* _Selected excerpt_
********************

NASA’s much-ballyhooed data showing that 1998 was the warmest year on record for the Earth the USA was, uh, wrong. A blogger found a Y2K bug in the data algorithm, NASA climatologist James Hansen, and NASA has now issued corrected data. The warmest year on record for the Earth the USA: 1934 – 1998 was the second-warmest. The third warmest: 1921. Michael Asher at DailyTech.com tells the story of how blogger Steve McIntyre, who operates the site climateaudit.org, found the error and forced NASA to admit it.

While inspecting historical temperature graphs, he noticed a strange discontinuity, or “jump” in many locations, all occurring around the time of January, 2000. These graphs were created by NASA’s Reto Ruedy and James Hansen (who shot to fame when he accused the administration of trying to censor his views on climate change). Hansen refused to provide McKintyre with the algorithm used to generate graph data, so McKintyre reverse-engineered it. The result appeared to be a Y2K bug in the handling of the raw data.

********************

* _Instructions for the task_
According to the post about NASA's temperature data, which year was the third warmest on record for the USA?

********************

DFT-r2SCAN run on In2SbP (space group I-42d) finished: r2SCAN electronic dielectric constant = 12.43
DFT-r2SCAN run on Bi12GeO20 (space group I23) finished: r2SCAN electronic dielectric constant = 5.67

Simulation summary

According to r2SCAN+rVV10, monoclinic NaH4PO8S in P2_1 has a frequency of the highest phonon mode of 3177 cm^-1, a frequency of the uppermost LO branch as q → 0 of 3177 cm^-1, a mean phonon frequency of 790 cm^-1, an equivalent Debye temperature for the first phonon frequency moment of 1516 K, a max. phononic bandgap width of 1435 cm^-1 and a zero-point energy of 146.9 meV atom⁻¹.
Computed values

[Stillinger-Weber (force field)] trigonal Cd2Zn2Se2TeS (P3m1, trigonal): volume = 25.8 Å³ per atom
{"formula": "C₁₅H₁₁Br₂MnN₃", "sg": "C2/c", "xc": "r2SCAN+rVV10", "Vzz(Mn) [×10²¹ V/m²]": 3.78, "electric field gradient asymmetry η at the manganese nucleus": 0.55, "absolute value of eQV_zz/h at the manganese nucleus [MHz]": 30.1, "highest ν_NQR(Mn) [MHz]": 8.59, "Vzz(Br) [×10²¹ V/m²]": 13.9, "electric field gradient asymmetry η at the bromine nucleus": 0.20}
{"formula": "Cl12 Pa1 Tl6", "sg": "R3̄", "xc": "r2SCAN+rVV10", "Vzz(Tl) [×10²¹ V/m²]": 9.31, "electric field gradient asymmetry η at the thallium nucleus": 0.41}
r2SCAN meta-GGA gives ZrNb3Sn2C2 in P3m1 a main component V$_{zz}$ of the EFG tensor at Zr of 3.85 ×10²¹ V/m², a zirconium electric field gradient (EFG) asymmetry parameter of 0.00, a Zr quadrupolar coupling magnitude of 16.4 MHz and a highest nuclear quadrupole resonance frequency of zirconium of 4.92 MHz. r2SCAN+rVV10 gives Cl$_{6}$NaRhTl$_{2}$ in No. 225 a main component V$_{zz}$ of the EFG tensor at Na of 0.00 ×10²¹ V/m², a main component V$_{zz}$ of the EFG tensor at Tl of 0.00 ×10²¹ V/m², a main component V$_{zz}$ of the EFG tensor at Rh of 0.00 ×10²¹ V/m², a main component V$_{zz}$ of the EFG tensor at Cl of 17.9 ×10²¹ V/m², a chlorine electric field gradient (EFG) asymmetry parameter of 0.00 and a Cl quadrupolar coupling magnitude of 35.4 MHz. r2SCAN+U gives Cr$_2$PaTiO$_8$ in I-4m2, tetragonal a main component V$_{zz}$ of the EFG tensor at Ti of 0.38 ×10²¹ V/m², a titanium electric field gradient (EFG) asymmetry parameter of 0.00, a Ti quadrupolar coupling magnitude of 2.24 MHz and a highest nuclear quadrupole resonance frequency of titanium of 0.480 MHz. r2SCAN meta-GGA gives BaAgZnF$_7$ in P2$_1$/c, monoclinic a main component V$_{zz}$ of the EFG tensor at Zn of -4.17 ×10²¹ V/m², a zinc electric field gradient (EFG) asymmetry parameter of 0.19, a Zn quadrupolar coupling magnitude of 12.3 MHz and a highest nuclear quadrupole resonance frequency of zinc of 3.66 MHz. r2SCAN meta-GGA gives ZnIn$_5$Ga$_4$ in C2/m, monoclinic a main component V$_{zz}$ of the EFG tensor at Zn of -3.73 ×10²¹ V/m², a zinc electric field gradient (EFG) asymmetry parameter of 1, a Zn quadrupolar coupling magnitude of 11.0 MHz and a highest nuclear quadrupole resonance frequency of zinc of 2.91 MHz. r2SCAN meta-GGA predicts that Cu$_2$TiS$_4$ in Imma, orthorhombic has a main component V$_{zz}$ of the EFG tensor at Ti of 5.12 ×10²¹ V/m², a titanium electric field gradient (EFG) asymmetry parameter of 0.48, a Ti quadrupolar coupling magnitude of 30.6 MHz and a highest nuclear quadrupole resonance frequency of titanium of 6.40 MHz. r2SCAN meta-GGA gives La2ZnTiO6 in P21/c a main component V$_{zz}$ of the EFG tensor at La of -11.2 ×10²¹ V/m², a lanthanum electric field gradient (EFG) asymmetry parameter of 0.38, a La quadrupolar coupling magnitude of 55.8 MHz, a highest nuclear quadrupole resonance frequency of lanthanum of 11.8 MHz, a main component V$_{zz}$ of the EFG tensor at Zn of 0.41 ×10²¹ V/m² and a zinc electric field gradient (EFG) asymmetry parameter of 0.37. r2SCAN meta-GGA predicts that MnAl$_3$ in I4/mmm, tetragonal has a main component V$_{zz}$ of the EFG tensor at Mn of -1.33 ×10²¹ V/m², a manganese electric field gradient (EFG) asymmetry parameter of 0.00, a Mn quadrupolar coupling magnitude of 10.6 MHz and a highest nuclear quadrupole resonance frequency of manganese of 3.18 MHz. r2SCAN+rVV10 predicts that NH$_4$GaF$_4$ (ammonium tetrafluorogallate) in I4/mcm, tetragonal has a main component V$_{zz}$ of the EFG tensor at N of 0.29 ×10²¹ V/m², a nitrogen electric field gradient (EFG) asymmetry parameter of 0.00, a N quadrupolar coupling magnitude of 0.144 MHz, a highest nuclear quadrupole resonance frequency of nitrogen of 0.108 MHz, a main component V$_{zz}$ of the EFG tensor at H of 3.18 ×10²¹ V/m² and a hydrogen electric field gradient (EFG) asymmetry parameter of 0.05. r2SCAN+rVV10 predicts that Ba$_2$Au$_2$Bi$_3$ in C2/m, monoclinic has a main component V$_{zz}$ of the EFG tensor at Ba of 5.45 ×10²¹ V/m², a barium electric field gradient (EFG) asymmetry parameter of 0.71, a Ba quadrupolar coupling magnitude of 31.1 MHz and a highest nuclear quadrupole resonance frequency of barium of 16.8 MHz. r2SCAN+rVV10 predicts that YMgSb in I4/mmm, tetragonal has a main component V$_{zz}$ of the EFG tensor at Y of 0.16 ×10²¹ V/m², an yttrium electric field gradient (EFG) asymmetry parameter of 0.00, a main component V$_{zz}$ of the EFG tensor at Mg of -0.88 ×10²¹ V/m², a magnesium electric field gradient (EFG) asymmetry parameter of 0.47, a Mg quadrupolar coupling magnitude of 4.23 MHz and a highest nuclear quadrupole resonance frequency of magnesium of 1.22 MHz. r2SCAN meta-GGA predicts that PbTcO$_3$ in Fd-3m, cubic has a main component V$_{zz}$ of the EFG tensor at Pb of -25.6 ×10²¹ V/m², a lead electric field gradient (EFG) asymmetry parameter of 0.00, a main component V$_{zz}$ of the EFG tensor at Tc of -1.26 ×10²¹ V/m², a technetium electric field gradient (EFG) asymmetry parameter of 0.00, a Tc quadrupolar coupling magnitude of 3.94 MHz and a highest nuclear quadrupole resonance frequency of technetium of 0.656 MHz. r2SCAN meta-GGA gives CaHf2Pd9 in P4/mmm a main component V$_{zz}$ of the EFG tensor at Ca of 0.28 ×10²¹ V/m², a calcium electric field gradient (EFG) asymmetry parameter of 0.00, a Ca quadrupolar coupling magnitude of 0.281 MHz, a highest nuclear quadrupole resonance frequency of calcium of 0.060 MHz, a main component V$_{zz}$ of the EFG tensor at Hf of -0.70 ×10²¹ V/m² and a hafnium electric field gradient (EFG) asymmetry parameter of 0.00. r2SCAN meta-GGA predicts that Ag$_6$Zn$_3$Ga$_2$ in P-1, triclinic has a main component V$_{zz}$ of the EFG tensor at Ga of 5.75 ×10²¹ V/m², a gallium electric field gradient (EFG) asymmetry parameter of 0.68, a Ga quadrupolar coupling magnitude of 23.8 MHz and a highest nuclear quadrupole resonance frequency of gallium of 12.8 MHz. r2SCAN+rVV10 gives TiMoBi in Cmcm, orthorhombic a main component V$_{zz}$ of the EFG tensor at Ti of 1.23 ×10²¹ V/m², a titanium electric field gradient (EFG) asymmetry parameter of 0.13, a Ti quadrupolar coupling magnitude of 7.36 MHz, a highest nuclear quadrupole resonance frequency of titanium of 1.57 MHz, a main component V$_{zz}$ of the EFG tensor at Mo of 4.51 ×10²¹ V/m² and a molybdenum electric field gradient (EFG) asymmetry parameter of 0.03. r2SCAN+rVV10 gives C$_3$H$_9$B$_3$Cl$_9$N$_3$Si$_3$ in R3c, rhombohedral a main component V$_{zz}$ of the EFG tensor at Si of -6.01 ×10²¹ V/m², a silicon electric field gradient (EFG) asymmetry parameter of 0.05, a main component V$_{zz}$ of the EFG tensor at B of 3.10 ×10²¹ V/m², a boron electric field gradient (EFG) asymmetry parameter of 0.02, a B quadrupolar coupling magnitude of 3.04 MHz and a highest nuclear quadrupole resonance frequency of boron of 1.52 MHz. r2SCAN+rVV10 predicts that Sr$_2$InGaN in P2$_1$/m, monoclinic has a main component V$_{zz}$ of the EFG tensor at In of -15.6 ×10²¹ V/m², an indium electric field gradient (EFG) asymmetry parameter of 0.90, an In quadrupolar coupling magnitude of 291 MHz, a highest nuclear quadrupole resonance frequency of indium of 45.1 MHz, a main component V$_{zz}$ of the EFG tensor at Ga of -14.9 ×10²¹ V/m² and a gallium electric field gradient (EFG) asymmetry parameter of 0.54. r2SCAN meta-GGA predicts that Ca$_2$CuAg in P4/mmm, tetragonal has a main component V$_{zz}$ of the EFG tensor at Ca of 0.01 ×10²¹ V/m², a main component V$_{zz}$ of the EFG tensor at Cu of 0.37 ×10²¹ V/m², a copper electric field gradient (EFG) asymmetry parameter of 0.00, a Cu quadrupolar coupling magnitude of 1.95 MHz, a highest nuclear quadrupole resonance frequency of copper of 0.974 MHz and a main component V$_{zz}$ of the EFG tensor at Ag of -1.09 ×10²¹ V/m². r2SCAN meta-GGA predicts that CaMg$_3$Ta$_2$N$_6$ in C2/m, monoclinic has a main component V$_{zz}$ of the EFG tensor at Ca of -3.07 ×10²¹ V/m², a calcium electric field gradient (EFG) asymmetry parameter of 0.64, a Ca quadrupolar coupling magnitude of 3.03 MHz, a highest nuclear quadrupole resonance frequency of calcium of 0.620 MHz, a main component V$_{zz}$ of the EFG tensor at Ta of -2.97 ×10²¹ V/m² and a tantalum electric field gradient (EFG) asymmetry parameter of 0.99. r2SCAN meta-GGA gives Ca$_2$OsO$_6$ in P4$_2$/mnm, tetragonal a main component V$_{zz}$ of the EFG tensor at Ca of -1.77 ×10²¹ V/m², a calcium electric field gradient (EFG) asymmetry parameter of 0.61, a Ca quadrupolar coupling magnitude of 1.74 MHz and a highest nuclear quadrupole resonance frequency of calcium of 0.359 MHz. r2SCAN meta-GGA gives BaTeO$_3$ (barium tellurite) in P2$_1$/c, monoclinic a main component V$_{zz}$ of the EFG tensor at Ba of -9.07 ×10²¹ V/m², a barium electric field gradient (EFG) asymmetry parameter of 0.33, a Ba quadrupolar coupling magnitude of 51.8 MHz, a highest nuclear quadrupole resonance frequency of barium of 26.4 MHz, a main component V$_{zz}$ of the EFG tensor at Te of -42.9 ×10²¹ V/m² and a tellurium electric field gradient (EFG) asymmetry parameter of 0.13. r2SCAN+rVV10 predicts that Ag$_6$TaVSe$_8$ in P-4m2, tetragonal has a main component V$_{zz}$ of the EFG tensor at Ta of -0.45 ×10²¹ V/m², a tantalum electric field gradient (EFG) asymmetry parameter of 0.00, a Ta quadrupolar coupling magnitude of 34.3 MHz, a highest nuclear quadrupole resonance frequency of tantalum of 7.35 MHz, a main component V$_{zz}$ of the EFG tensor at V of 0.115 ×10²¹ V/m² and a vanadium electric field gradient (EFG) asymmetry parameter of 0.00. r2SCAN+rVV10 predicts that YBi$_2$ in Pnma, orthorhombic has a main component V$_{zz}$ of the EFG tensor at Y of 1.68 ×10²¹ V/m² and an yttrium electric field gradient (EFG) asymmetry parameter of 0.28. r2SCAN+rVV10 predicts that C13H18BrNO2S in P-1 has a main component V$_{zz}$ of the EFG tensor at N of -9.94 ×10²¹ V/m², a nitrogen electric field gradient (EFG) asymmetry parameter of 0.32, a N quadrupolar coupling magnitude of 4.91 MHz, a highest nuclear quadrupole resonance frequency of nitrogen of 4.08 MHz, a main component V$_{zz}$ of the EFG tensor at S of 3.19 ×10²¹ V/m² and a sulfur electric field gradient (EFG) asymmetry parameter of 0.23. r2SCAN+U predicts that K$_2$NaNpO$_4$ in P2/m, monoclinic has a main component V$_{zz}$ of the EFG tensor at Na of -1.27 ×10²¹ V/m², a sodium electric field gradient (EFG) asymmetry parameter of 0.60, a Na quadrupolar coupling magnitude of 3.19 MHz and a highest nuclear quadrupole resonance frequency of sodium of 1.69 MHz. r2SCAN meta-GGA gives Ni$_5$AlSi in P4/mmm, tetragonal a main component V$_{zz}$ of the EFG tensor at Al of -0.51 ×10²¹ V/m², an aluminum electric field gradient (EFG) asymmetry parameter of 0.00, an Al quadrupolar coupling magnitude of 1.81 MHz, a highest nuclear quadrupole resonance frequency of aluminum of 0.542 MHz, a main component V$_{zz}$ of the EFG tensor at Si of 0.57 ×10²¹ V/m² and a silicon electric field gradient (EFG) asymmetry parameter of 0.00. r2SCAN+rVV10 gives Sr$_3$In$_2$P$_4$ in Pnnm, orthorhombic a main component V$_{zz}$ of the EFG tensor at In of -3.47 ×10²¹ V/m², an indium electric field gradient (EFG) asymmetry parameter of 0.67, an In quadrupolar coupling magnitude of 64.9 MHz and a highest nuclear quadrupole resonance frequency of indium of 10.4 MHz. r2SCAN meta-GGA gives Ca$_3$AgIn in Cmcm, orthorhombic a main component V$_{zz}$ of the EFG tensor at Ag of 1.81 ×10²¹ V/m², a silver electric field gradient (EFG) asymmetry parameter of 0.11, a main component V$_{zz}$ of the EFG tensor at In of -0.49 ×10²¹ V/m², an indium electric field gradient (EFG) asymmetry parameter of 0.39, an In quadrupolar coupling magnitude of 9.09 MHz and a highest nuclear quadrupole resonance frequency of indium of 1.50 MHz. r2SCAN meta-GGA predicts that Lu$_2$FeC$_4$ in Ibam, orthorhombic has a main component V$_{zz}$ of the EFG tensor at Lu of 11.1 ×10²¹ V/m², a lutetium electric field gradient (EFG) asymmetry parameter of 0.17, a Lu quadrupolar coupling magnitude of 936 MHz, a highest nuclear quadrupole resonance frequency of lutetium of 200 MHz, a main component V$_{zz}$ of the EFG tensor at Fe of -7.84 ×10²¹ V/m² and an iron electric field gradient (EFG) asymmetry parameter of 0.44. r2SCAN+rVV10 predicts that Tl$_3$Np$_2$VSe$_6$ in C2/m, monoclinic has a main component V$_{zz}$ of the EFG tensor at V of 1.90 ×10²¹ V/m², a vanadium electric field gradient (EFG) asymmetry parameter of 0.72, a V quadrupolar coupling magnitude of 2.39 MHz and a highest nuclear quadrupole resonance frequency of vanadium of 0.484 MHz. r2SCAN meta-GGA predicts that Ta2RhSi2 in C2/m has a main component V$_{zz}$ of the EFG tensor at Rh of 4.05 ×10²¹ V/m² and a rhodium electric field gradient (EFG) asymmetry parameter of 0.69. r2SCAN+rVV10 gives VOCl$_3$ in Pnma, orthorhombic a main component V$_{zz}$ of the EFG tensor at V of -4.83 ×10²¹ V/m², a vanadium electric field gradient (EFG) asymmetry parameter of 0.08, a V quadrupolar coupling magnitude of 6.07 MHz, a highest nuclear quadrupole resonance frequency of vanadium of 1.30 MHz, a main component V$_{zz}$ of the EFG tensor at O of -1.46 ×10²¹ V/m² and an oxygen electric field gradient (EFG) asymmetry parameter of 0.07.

********************

* _Answer for the task_
1921